Shree Investment Finance Q4 Results: Revenue Slows but Profitability Improves

Shree Investment Finance Q4 Results: Revenue Slows but Profitability Improves

Shree Investment & Finance Company Ltd. (SIFC) has released its audited financial results for the fourth quarter of FY 2024/25, showing weaker revenue performance but stronger profitability and stable asset quality.

The company reported total revenue of Rs. 828.28 million in Q4, down 24.04% year-on-year compared to Rs. 951.25 million in Q4 of 2023/24. Sequentially, revenue also fell slightly from Rs. 648.36 million in Q3. Despite the revenue contraction, the company improved its efficiency, reflected in higher profitability margins.

The gross profit stood at Rs. 233.18 million, delivering a margin of 28.15%, slightly below Q3’s 29.35% but well above Q4 last year’s 22.33%. This shows that SIFC has successfully managed operational costs even in the face of declining revenues.

Net income surged to Rs. 69.93 million in Q4, up from Rs. 49.11 million in Q3 and Rs. 66.84 million in the same quarter last year. The net profit margin rose to 8.44%, compared to 7.57% in Q3 and 7.03% in Q4 of the prior year, showing consistent improvement in profitability.

Return ratios remained modest but stable. Return on Assets (ROA) stood at 0.73%, slightly down from 0.90% in Q3 but close to last year’s 0.76%. Return on Equity (ROE) came in at 5.07%, compared to 6.25% in Q3 and 5.02% in Q4 of 2023/24.

On a per-share basis, EPS (annualized) improved to Rs. 6.99, compared to Rs. 6.81 in the same quarter last year, while the reported PE ratio stood at 77.73, suggesting the stock is trading at a premium relative to earnings.

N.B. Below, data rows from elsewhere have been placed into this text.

Simulation summary

InZr3N4 (Pm-3m) / DFT-PBE (remark: without LO-TO splitting) / top zone-centre optical mode: 438 cm^-1
α-SnO / DFT (LDA) (remark: without LO-TO splitting) / top zone-centre optical mode: 471 cm^-1
Ga3Sc2InN6 (P3m1) / PET-OMat-S+D3(BJ) (machine-learned potential) (remark: without LO-TO splitting) / top zone-centre optical mode: 668 cm^-1
AlCd2Ni (Pm) / MACE-MPA-0 (machine-learned potential) (remark: without LO-TO splitting) / top zone-centre optical mode: 286 cm^-1
PbSnSSe (Pm) / DFT (LDA) (remark: without LO-TO splitting) / top zone-centre optical mode: 252 cm^-1
AlRuMnTa (F-43m) / SevenNet-0 (machine-learned potential) (remark: without LO-TO splitting) / top zone-centre optical mode: 305 cm^-1
SnPtS2Se2 (Pm), at 4 GPa / PBE+D3(BJ) (remark: without LO-TO splitting) / top zone-centre optical mode: 320 cm^-1
CoMnB2 (I-4m2) / PET-OMat-S (machine-learned potential) (remark: without LO-TO splitting) / top zone-centre optical mode: 738 cm^-1
Al2Ga3InP6 (P-4m2) / DFT-PBEsol (remark: without LO-TO splitting) / top zone-centre optical mode: 457 cm^-1
rutile TiO2, -0.75% equibiaxial strain in (001) / DFT-PBE (remark: without LO-TO splitting) / top zone-centre optical mode: 793 cm^-1; vs experiment: unstrained TiO2 (rutile, P42/mnm): highest zone-centre phonon = 826 cm⁻¹ (Raman)
SiGe (Pmma) / DFT-PBE (remark: without LO-TO splitting) / top zone-centre optical mode: 467 cm^-1; vs experiment: Si0.5Ge0.5 (diamond-type random alloy, Fd-3m): highest zone-centre phonon = 490 cm⁻¹ (film, 300 K, Raman scattering)
Al2YLaO6 (Fm-3m) / MACE-MPA-0 (machine-learned potential) (remark: without LO-TO splitting) / top zone-centre optical mode: 793 cm^-1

Calculated properties

orthorhombic manganese monoboride (MnB) (Cmcm), (010) in-plane biaxial strain of +1.6%
functional: WC
calculated bandgap energy: 0.0 eV
measured: unstrained MnB (Pnma): band gap 0 eV (a metal, no gap)

orthorhombic MnBa₂Se₄ (Fmmm)
functional: BEEF-vdW
remark: not the ground state
calculated bandgap energy: 0.0 eV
Sn substituting for Ga in InGaZnO4 (space group R3m) (1 in 4) was studied in GGA-PBEsol, where its cell length a equals 3.364 angstrom, its c lattice constant equals 26.01 angstrom, its average distance from the dopant site to its 5 nearest neighbors equals 2.039 angstrom and its relative change in volume per atom equals 3.682 %.

Within GGA-PBEsol, orthorhombic Nb₂WVO₈ (010) (space group Cmm2) (6.8 Å film) (remark: not the ground state; doubtful) is found to have a Fermi-level density of states of 0.389 states/eV per atom.

WMoS2Se2 (space group Pm) was studied in SevenNet-l3i5+D3(BJ) (machine-learned potential), where its formation enthalpy equals -0.80 eV atom⁻¹.

A neutral missing antimony atom (next to 6 Se) in rhombohedral GeSb₂Se₂Te₂ (space group R3m) (28-atom cell) was studied in rVV10, where its theoretical width of the largest electronic gap close to EF equals 0.295 eV and its theoretical HOMO-LUMO gap equals 0.000 eV.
Q: What does HSE06 give for a neutral Al-on-P antisite (next to 2 Al and 2 Ga) in Ga4AlP4As in I-4m2 (50-atom cell)?
A: The calculated largest Eg near the Fermi energy is 0.710 eV, the calculated occupied-unoccupied gap is 0.506 eV, the net μ_spin per cell is 2 μB and the maximum local spin moment is 0.292 μB.

Q: What does B1WC give for neutral antisite Sb on the Bi sublattice (Sb_Bi) in K2Ca2SbBi in P4mm (24 atoms/cell)?
A: The calculated largest Eg near the Fermi energy is 1.948 eV and the calculated occupied-unoccupied gap is 1.948 eV.

Task: estimate the r2SCANh result for F at the O position (F_O) (next to 1 Ru) in 6H-perovskite Ba3CaRu2O9 (sublattice concentration 1/18) (remark: not the ground state; doubtful).
Answer: calculated largest Eg near the Fermi energy 0.326 eV

Q: What does HSE12 give for Fe at the Ni position (Fe_Ni) (site 2 of 2) in kagome-staircase nickel orthovanadate (sublattice concentration 1/6) (remark: doubtful)?
A: The calculated largest Eg near the Fermi energy is 2.778 eV.
When undoped Ni3V2O8 (Kagome staircase, Cmce) is measured, the band gap is 2.29 eV (single crystal, 300 K, optical absorption).

Q: What does DD-r2SCANH give for FrOsF6 in R-3?
A: The calculated largest Eg near the Fermi energy is 7.155 eV, the calculated occupied-unoccupied gap is 7.155 eV and the maximum local spin moment is 1.845 μB.

Task: estimate the HSE12s result for ordered HfS0.25Se1.75 in P3m1.
Answer: calculated largest Eg near the Fermi energy 1.123 eV and calculated occupied-unoccupied gap 1.123 eV

Task: estimate the HSE06 result for YScIn2N4 in C2/m.
Answer: calculated largest Eg near the Fermi energy 2.158 eV and calculated occupied-unoccupied gap 2.158 eV

Task: estimate the HSE06 result for Si at the P position (Si_P) (site 3 of 3) in B5P3AsSb in R3m (sublattice concentration 1/12).
Answer: calculated largest Eg near the Fermi energy 0.967 eV and calculated occupied-unoccupied gap 0.000 eV

Q: What does r2SCAN+rVV10 give for Na substituting for Cu in Cu2ZnSnS4 in I-42m (1 in 8)?
A: The calculated largest Eg near the Fermi energy is 0.403 eV and the calculated occupied-unoccupied gap is 0.403 eV.

Task: estimate the HSE06 result for cadmium sulfide in Pmmn.
Answer: calculated largest Eg near the Fermi energy 2.202 eV and calculated occupied-unoccupied gap 2.202 eV
In experiments on CdS (hexagonal), the band gap is 2.5 eV (direct, bulk).

Q: What does HSE06 give for neutral antisite Ag on the K sublattice (Ag_K) in KAgC2 in P4/mmm (32 atoms/cell)?
A: The calculated largest Eg near the Fermi energy is 2.717 eV and the calculated occupied-unoccupied gap is 2.717 eV.

Task: estimate the HSE06 result for P at the Se position (P_Se) in AuGaSe2 in P4_2/m (sublattice concentration 1/16).
Answer: calculated largest Eg near the Fermi energy 1.581 eV, calculated occupied-unoccupied gap 1.581 eV, net μ_spin per cell 1 μB and maximum local spin moment 0.384 μB

Q: What does HSE06 give for scandium fluoride in R-3c?
A: The calculated largest Eg near the Fermi energy is 8.892 eV and the calculated occupied-unoccupied gap is 8.892 eV.

Task: estimate the BEEF-vdW result for Se at the Bi position (Se_Bi) (14-fold site) in Sr8Bi4OF2 in I4/mmm (sublattice concentration 1/8).
Answer: calculated largest Eg near the Fermi energy 0.894 eV and calculated occupied-unoccupied gap 0.000 eV

Q: What does DD-r2SCANH give for Hg at the Mg position (Hg_Mg) in ordered Mg0.25Cd0.25Zn0.5Se in Pmm2 (sublattice concentration 1/4)?
A: The calculated largest Eg near the Fermi energy is 2.522 eV and the calculated occupied-unoccupied gap is 2.522 eV.

Task: estimate the HSE06 result for Hf2TiGeO8 in P2/m.
Answer: calculated largest Eg near the Fermi energy 3.782 eV and calculated occupied-unoccupied gap 3.782 eV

From a balance sheet perspective, the book value per share increased to Rs. 142.23, while the market value per share reached Rs. 543.54, almost 3.8x book value. This indicates continued investor optimism despite lower revenue growth.

Financial Sector Indicators

  • Capital Fund to RWA stood at 18.07%, comfortably above regulatory minimums.

  • NPL ratio improved to 2.57%, compared to 3.75% in Q3 and 2.86% last year, showing stronger asset quality.

  • Loan loss coverage rose to 107.26%, highlighting conservative provisioning.

  • Cost of funds declined to 6.50%, from 9.00% a year ago, improving efficiency.

  • Base rate dropped to 8.18%, from 10.99% last year, supporting lower lending costs.

  • Net interest spread was at 4.01%, slightly lower than 4.49% a year ago, but still healthy.

  • Net liquid assets stood at 35.50%, reflecting a strong liquidity buffer.

Dividend per share was Rs. 1.96 in FY 2023/24, but no dividend announcement has been made yet for FY 2024/25.